Work instructions
The answer should reproduce the listing below character for character.

Dataset section
────────────────

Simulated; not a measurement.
{"formula": "ThN", "space_group": "Fm-3m", "property": "relaxed structure and ground state", "method": {"name": "vdW-DF2", "program": "VASP 6.6.1", "in_general": "The crystal is relaxed with density functional theory in VASP, a plane-wave PAW code, using vdW-DF2, a nonlocal van der Waals functional, with spin. DFT starts from a learned potential's guess (PET-MAD or PET-OMat) where that lies near the starting structure, and from the starting structure too where the guess goes far. A few collinear magnetic orders are tried wherever a moment survives, and the relaxation keeps the starting symmetry unless such an order lowers it. All this is at 0 K, for perfectly ordered crystals, without zero-point energy, spin–orbit coupling or a Hubbard U. VASP gives the energies, forces and stresses, and our own optimiser moves the atoms and the cell, with the stress corrected for the finite cutoff."}, "notes": ["Thorium has no stable isotope, so this crystal is radioactive."], "structure": {"cell": {"a": 5.292}, "sites": [["Th", "4a", 0, 0, 0], ["N", "4b", 0.5, 0.5, 0.5]], "relaxed_in": "vdW-DF2", "starting_structure": "a measured one from the Crystallography Open Database", "before_relaxation": {"space_group": "Fm-3m", "cell": {"a": 5.15}, "sites": [["Th", "4a", 0, 0, 0], ["N", "4b", 0.5, 0.5, 0.5]]}}, "values": {"volume_Å3_per_atom": 18.53, "density_g_per_cm3": 11.03, "formation_energy_eV_per_atom": -1.606, "band_gap_eV": 0.0, "magnetic_order": "none"}, "measured": ["Measured at an unlisted temperature: a = 5.150 Å (Holleck and Smailos, Journal of Nuclear Materials 91, 237, 1980; COD 1538279). The relaxed volume is 8.5% larger."], "notes_on_the_results": {"notes": ["Relaxed ThN: space group Fm-3m, 2 atoms in the primitive cell, 18.53 Å³ per atom, 11.03 g/cm³", "Neighbours: Th has 6 N at 2.65 Å and 12 Th at 3.74 Å [ThN₆ octahedron]. N has 6 Th at 2.65 Å.", "Formation energy: −1.606 eV per atom, from fcc Th (space group Fm-3m) and N₂ molecules.", "Magnetism: no moments. No lower state came from starting with parallel spins. The first, coarse run had moments, which died in the relaxation.", "Band gap (vdW-DF2): none, so it is a metal. The density of states at the Fermi level, averaged over about 0.1 eV, is 0.60 per eV per atom."]}, "run_times": {"this_calculation": ["VASP, vdW-DF2 single point, 3 runs (2 atoms, light settings): from 13 s (5×5×5 k-mesh, spin-polarised) to 25 s (10×10×10 k-mesh, spin-polarised) on 16 vCPUs (AMD EPYC), summing to 53 s.", "The learned potential PET-OMat, finite-difference Hessian to precondition DFT's relaxation, 3 runs (2 atoms): 8 to 11 s each on 4 vCPUs (Intel Xeon), summing to 29 s.", "VASP, vdW-DF2 relaxation, 3 runs (2 atoms, 3 steps): from 47 s (14×14×14 k-mesh) to 56 s (11×11×11 k-mesh, spin-polarised) on 16 vCPUs (AMD EPYC), summing to 2.6 min.", "VASP, vdW-DF2 single point with band energies (2 atoms, 11×11×11 k-mesh, bands at 108 k-points): 26 s on 16 vCPUs (AMD EPYC).", "Together these used 65 vCPU-minutes."]}}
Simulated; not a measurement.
{"formula": "Hf2ZrPd3", "space_group": "Cmmm", "property": "plasma frequency and Fermi velocity", "method": {"name": "r²SCAN", "program": "The DFT code and BoltzTraP2 26.3.1", "known_error": "In our tests on 28 metals, its plasma frequencies missed the measured ones by 13% in the median and were mostly too high, most of all in the magnets Fe and FeSn, at 1.7 and 2.6 times the measured."}, "notes": ["BoltzTraP2 interpolated the bands from 5286 irreducible k-points. The sums over the Fermi surface are at 300 K, without spin–orbit coupling. The plasma frequency is Drude's, unscreened. All electrons are taken to have one mean free path λ, which isn't calculated. Correlations that make electrons heavier are left out.", "These are the figures of the magnetic order that is given, and can change much with that order."], "caution": "The crystal's structure or ground state is in some doubt; see the notes after the results.", "structure": {"cell": {"a": 4.613, "b": 14.523, "c": 3.286}, "sites": [["Hf", "4i", 0, 0.3375, 0], ["Zr", "2a", 0, 0, 0], ["Pd", "2c", 0.5, 0, 0.5], ["Pd", "4j", 0, 0.1818, 0.5]], "relaxed_in": "r²SCAN", "starting_structure": "a calculated one from the Alexandria database"}, "values": {"plasma_frequency_eV": 4.53, "rms_fermi_velocity_1e5_m_per_s": 4.05, "resistivity_times_mean_free_path_1e-16_ohm_m2": 10.5, "lowest_plasma_frequency_eV": 3.69, "highest_plasma_frequency_eV": 5.55, "resistivity_times_mean_free_path_along_best_axis_1e-16_ohm_m2": 7.18, "resistivity_times_mean_free_path_along_worst_axis_1e-16_ohm_m2": 15.6}, "ground_state": {"method": "r²SCAN", "program": "dft", "energy_above_hull_meV_per_atom": 81, "magnetic_order": "antiferromagnetic", "kind_of_order_is_decided_in_this_method": false}, "notes_on_the_results": {"notes": ["The plasma frequency is 5.55 eV along c, 4.14 along a and 3.69 along b, with a root mean square of 4.53. On their own k-mesh, these sums have 0.88 states per eV and atom at the Fermi level.", "The resistivity times λ is 7.18 × 10⁻¹⁶ Ω m² along c, 12.2 along a and 15.6 along b, with a harmonic mean of 10.5.", "The remaining notes are on the crystal's structure and ground state.", "The magnetic order is undecided, since the lowest states are too close to rank with confidence. Only some starts reach its moments, and DFT often gives such a metal moments that the real one lacks, so this one's may not be real."]}, "run_times": {"this_property": ["r²SCAN single point with band energies, 25 runs (12 atoms, 384 k-points, spin-polarised): from 48 s (bands at 336 k-points) to 4.8 min (bands at 258 k-points) on 16 vCPUs, summing to 46 min.", "BoltzTraP2, band interpolation and Boltzmann transport, 4 runs (12 atoms, 22 bands): from 8 s (100 irreducible k-points) to 23 s (1,834 irreducible k-points) on 4 vCPUs (Intel Xeon), summing to 49 s.", "BoltzTraP2, band interpolation and Boltzmann transport (12 atoms, 22 bands, 5,286 irreducible k-points): 86 s on 32 vCPUs (Intel Xeon).", "Together these used 13 vCPU-hours."]}}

────────────────

Result for this task
Simulated; not a measurement.
{"formula": "ThN", "space_group": "Fm-3m", "property": "relaxed structure and ground state", "method": {"name": "vdW-DF2", "program": "VASP 6.6.1", "in_general": "The crystal is relaxed with density functional theory in VASP, a plane-wave PAW code, using vdW-DF2, a nonlocal van der Waals functional, with spin. DFT starts from a learned potential's guess (PET-MAD or PET-OMat) where that lies near the starting structure, and from the starting structure too where the guess goes far. A few collinear magnetic orders are tried wherever a moment survives, and the relaxation keeps the starting symmetry unless such an order lowers it. All this is at 0 K, for perfectly ordered crystals, without zero-point energy, spin–orbit coupling or a Hubbard U. VASP gives the energies, forces and stresses, and our own optimiser moves the atoms and the cell, with the stress corrected for the finite cutoff."}, "notes": ["Thorium has no stable isotope, so this crystal is radioactive."], "structure": {"cell": {"a": 5.292}, "sites": [["Th", "4a", 0, 0, 0], ["N", "4b", 0.5, 0.5, 0.5]], "relaxed_in": "vdW-DF2", "starting_structure": "a measured one from the Crystallography Open Database", "before_relaxation": {"space_group": "Fm-3m", "cell": {"a": 5.15}, "sites": [["Th", "4a", 0, 0, 0], ["N", "4b", 0.5, 0.5, 0.5]]}}, "values": {"volume_Å3_per_atom": 18.53, "density_g_per_cm3": 11.03, "formation_energy_eV_per_atom": -1.606, "band_gap_eV": 0.0, "magnetic_order": "none"}, "measured": ["Measured at an unlisted temperature: a = 5.150 Å (Holleck and Smailos, Journal of Nuclear Materials 91, 237, 1980; COD 1538279). The relaxed volume is 8.5% larger."], "notes_on_the_results": {"notes": ["Relaxed ThN: space group Fm-3m, 2 atoms in the primitive cell, 18.53 Å³ per atom, 11.03 g/cm³", "Neighbours: Th has 6 N at 2.65 Å and 12 Th at 3.74 Å [ThN₆ octahedron]. N has 6 Th at 2.65 Å.", "Formation energy: −1.606 eV per atom, from fcc Th (space group Fm-3m) and N₂ molecules.", "Magnetism: no moments. No lower state came from starting with parallel spins. The first, coarse run had moments, which died in the relaxation.", "Band gap (vdW-DF2): none, so it is a metal. The density of states at the Fermi level, averaged over about 0.1 eV, is 0.60 per eV per atom."]}, "run_times": {"this_calculation": ["VASP, vdW-DF2 single point, 3 runs (2 atoms, light settings): from 13 s (5×5×5 k-mesh, spin-polarised) to 25 s (10×10×10 k-mesh, spin-polarised) on 16 vCPUs (AMD EPYC), summing to 53 s.", "The learned potential PET-OMat, finite-difference Hessian to precondition DFT's relaxation, 3 runs (2 atoms): 8 to 11 s each on 4 vCPUs (Intel Xeon), summing to 29 s.", "VASP, vdW-DF2 relaxation, 3 runs (2 atoms, 3 steps): from 47 s (14×14×14 k-mesh) to 56 s (11×11×11 k-mesh, spin-polarised) on 16 vCPUs (AMD EPYC), summing to 2.6 min.", "VASP, vdW-DF2 single point with band energies (2 atoms, 11×11×11 k-mesh, bands at 108 k-points): 26 s on 16 vCPUs (AMD EPYC).", "Together these used 65 vCPU-minutes."]}}
Simulated; not a measurement.
{"formula": "Hf2ZrPd3", "space_group": "Cmmm", "property": "plasma frequency and Fermi velocity", "method": {"name": "r²SCAN", "program": "The DFT code and BoltzTraP2 26.3.1", "known_error": "In our tests on 28 metals, its plasma frequencies missed the measured ones by 13% in the median and were mostly too high, most of all in the magnets Fe and FeSn, at 1.7 and 2.6 times the measured."}, "notes": ["BoltzTraP2 interpolated the bands from 5286 irreducible k-points. The sums over the Fermi surface are at 300 K, without spin–orbit coupling. The plasma frequency is Drude's, unscreened. All electrons are taken to have one mean free path λ, which isn't calculated. Correlations that make electrons heavier are left out.", "These are the figures of the magnetic order that is given, and can change much with that order."], "caution": "The crystal's structure or ground state is in some doubt; see the notes after the results.", "structure": {"cell": {"a": 4.613, "b": 14.523, "c": 3.286}, "sites": [["Hf", "4i", 0, 0.3375, 0], ["Zr", "2a", 0, 0, 0], ["Pd", "2c", 0.5, 0, 0.5], ["Pd", "4j", 0, 0.1818, 0.5]], "relaxed_in": "r²SCAN", "starting_structure": "a calculated one from the Alexandria database"}, "values": {"plasma_frequency_eV": 4.53, "rms_fermi_velocity_1e5_m_per_s": 4.05, "resistivity_times_mean_free_path_1e-16_ohm_m2": 10.5, "lowest_plasma_frequency_eV": 3.69, "highest_plasma_frequency_eV": 5.55, "resistivity_times_mean_free_path_along_best_axis_1e-16_ohm_m2": 7.18, "resistivity_times_mean_free_path_along_worst_axis_1e-16_ohm_m2": 15.6}, "ground_state": {"method": "r²SCAN", "program": "dft", "energy_above_hull_meV_per_atom": 81, "magnetic_order": "antiferromagnetic", "kind_of_order_is_decided_in_this_method": false}, "notes_on_the_results": {"notes": ["The plasma frequency is 5.55 eV along c, 4.14 along a and 3.69 along b, with a root mean square of 4.53. On their own k-mesh, these sums have 0.88 states per eV and atom at the Fermi level.", "The resistivity times λ is 7.18 × 10⁻¹⁶ Ω m² along c, 12.2 along a and 15.6 along b, with a harmonic mean of 10.5.", "The remaining notes are on the crystal's structure and ground state.", "The magnetic order is undecided, since the lowest states are too close to rank with confidence. Only some starts reach its moments, and DFT often gives such a metal moments that the real one lacks, so this one's may not be real."]}, "run_times": {"this_property": ["r²SCAN single point with band energies, 25 runs (12 atoms, 384 k-points, spin-polarised): from 48 s (bands at 336 k-points) to 4.8 min (bands at 258 k-points) on 16 vCPUs, summing to 46 min.", "BoltzTraP2, band interpolation and Boltzmann transport, 4 runs (12 atoms, 22 bands): from 8 s (100 irreducible k-points) to 23 s (1,834 irreducible k-points) on 4 vCPUs (Intel Xeon), summing to 49 s.", "BoltzTraP2, band interpolation and Boltzmann transport (12 atoms, 22 bands, 5,286 irreducible k-points): 86 s on 32 vCPUs (Intel Xeon).", "Together these used 13 vCPU-hours."]}}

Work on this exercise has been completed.